## [EXERCISE DIRECTIONS]
Every line below between the one holding "min. optical phonon freq. at Γ (imag. as negative): 50.24" and the one holding "min. optical phonon freq. at Γ (imag. as negative): 162.2", inclusive, should be copied exactly, and no other line.

## [ENTRIES PROVIDED]

hexagonal SrAg2Al3 (space group P6/mmm)
functional: DFT-r2SCAN
volume per atom: 20.2 Å^3/atom

BaB2GeO6 (space group R-3), -0.75% uniaxial strain along [0001]
functional: DFT (LDA)
calculated direct gap E_g,dir: 4.300 eV

triclinic CuAgIn2S2Se2 (space group P1)
functional: AM05
remark: doubtful: it includes the strain energy of another functional's geometry
enthalpy of formation: -0.40 eV atom⁻¹

hexagonal Ti4Ga3 (space group P6/mmm)
functional: rMS-RPBEl
volume per atom: 15.8 Å^3/atom

SrSn3Te3Se (space group Amm2)
functional: DFT-PBEsol
min. optical phonon freq. at Γ (imag. as negative): -53.30 cm^-1

TaP (space group I41md), +1.6% biaxial strain in the (001) plane
functional: MACE-MPA-0 (machine-learned potential)
remark: without LO-TO splitting
ω_max(Γ): 329 cm^-1
experiment: unstrained TaP (I41md): highest zone-centre phonon 411 cm⁻¹ (single crystal, Raman at room temperature)

defect chalcopyrite zinc gallium telluride (space group I-4)
functional: DFT-PBEsol
Voigt–Reuss–Hill shear modulus: 21.56 GPa
aggregate Young's modulus Y (VRH): 53.60 GPa
C11: 52.55 GPa
C12: 23.98 GPa
C13: 26.24 GPa
C33: 55.09 GPa

tetragonal Mg3Cu2Tl (space group P4/mmm)
functional: DFT-HSE06
min. optical phonon freq. at Γ (imag. as negative): 50.24 cm^-1

rhombohedral Pb3MgSe2Te2 (space group R3m), at the lattice parameters of Pb3CdSe2Te2
functional: DFT (LDA)
calculated direct gap E_g,dir: 0.480 eV

tetragonal TaNi2Cu (space group I4/mmm)
functional: DFT-PBEsol
electron-phonon resistivity at 300 K: 46.3 μΩ cm

tetragonal Ti2W (space group I4/mmm), (001)-plane biaxial strain: -3%
functional: SevenNet-0 (machine-learned potential)
volume per atom: 15.8 Å^3/atom

Ni3Sn (space group P63/mmc)
functional: PET-OMAD-S (machine-learned potential)
volume per atom: 12.4 Å^3/atom
experiment: volume 12.89 Å³/atom (diffraction)

tetragonal zinc telluride (space group P4_2/mnm)
functional: DFT-PBEsol
remark: doubtful: two programs disagree under PBEsol
min. optical phonon freq. at Γ (imag. as negative): 11.39 cm^-1

MgHgPb2As3P (space group P1)
functional: DFT-PBEsol
min. optical phonon freq. at Γ (imag. as negative): 30.98 cm^-1

cubic ordered Ta0.5Nb0.5V2 (space group F-43m)
functional: DFT-r2SCAN
min. optical phonon freq. at Γ (imag. as negative): 162.2 cm^-1

cubic La6LuScO2 (space group Fm-3m)
functional: DFT-PBEsol
enthalpy of formation: -1.18 eV atom⁻¹

monoclinic BaSrScNbO6 (space group Cm)
functional: TASK
calculated E_g: 3.93 eV

Ta3CrMo2 (space group P4/mmm)
functional: DFT (LDA)
enthalpy of formation: -0.11 eV atom⁻¹

cubic sodium selenoantimonate
functional: ωB97X
calculated E_g: 6.71 eV

niobium gallium carbide MAX phase
functional: DFT-r2SCAN
volume per atom: 14.4 Å^3/atom

RuPSe (space group P21/c)
functional: rev-vdW-DF2
remark: without LO-TO splitting
ω_max(Γ): 381 cm^-1

monoclinic LaNiAl (space group C2/m)
functional: MS-PBEl
electronic DOS in a window of about ±0.2 eV centered on the Fermi energy: 0.485 states/eV per atom

Ga4P2AsSb (space group P3m1)
functional: HSE12
calculated E_g: 0.52 eV

orthorhombic ordered K0.5Na0.5CaClBr2 (space group Amm2)
functional: DFT-r2SCAN
directionally averaged hole effective mass (harmonic mean): 1.456 m_0
highest Γ-point phonon frequency of the simulation cell: 236.6 cm^-1
mixing energy relative to KCaClBr2 and NaCaClBr2 in the Cmcm structure: 2.669 meV per atom

tetragonal HfPt2B2 (space group I4/mmm)
functional: r2SCAN+rVV10
enthalpy of formation: -0.61 eV atom⁻¹

cubic KYRuH6 (space group F-43m)
functional: DFT-PBEsol
K_0: 63 GPa

Li6OTe2 (space group Fm-3m)
functional: DFT-PBEsol
static dielectric constant: 16.4

tetragonal FrK2TaO4 (space group I-42m)
functional: DFT (LDA)
calculated E_g: 3.61 eV

Cu3Si (space group P4/mmm)
functional: DFT (LDA)
volume per atom: 11.4 Å^3/atom

tetragonal CaPt2GaSi (space group I4mm)
functional: AM05
electronic DOS in a window of about ±0.2 eV centered on the Fermi energy: 0.494 states/eV per atom

1T-tin diselenide (space group P-3m1)
functional: HSE06+D3
calculated direct gap E_g,dir: 1.929 eV
experiment: smallest direct gap 1.62 eV (optical measurement)

cubic LaPdSb (space group F-43m)
functional: DFT-r2SCAN
electron effective mass m*: 0.49 m_0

## [EXPECTED ANSWER]
min. optical phonon freq. at Γ (imag. as negative): 50.24 cm^-1

rhombohedral Pb3MgSe2Te2 (space group R3m), at the lattice parameters of Pb3CdSe2Te2
functional: DFT (LDA)
calculated direct gap E_g,dir: 0.480 eV

tetragonal TaNi2Cu (space group I4/mmm)
functional: DFT-PBEsol
electron-phonon resistivity at 300 K: 46.3 μΩ cm

tetragonal Ti2W (space group I4/mmm), (001)-plane biaxial strain: -3%
functional: SevenNet-0 (machine-learned potential)
volume per atom: 15.8 Å^3/atom

Ni3Sn (space group P63/mmc)
functional: PET-OMAD-S (machine-learned potential)
volume per atom: 12.4 Å^3/atom
experiment: volume 12.89 Å³/atom (diffraction)

tetragonal zinc telluride (space group P4_2/mnm)
functional: DFT-PBEsol
remark: doubtful: two programs disagree under PBEsol
min. optical phonon freq. at Γ (imag. as negative): 11.39 cm^-1

MgHgPb2As3P (space group P1)
functional: DFT-PBEsol
min. optical phonon freq. at Γ (imag. as negative): 30.98 cm^-1

cubic ordered Ta0.5Nb0.5V2 (space group F-43m)
functional: DFT-r2SCAN
min. optical phonon freq. at Γ (imag. as negative): 162.2 cm^-1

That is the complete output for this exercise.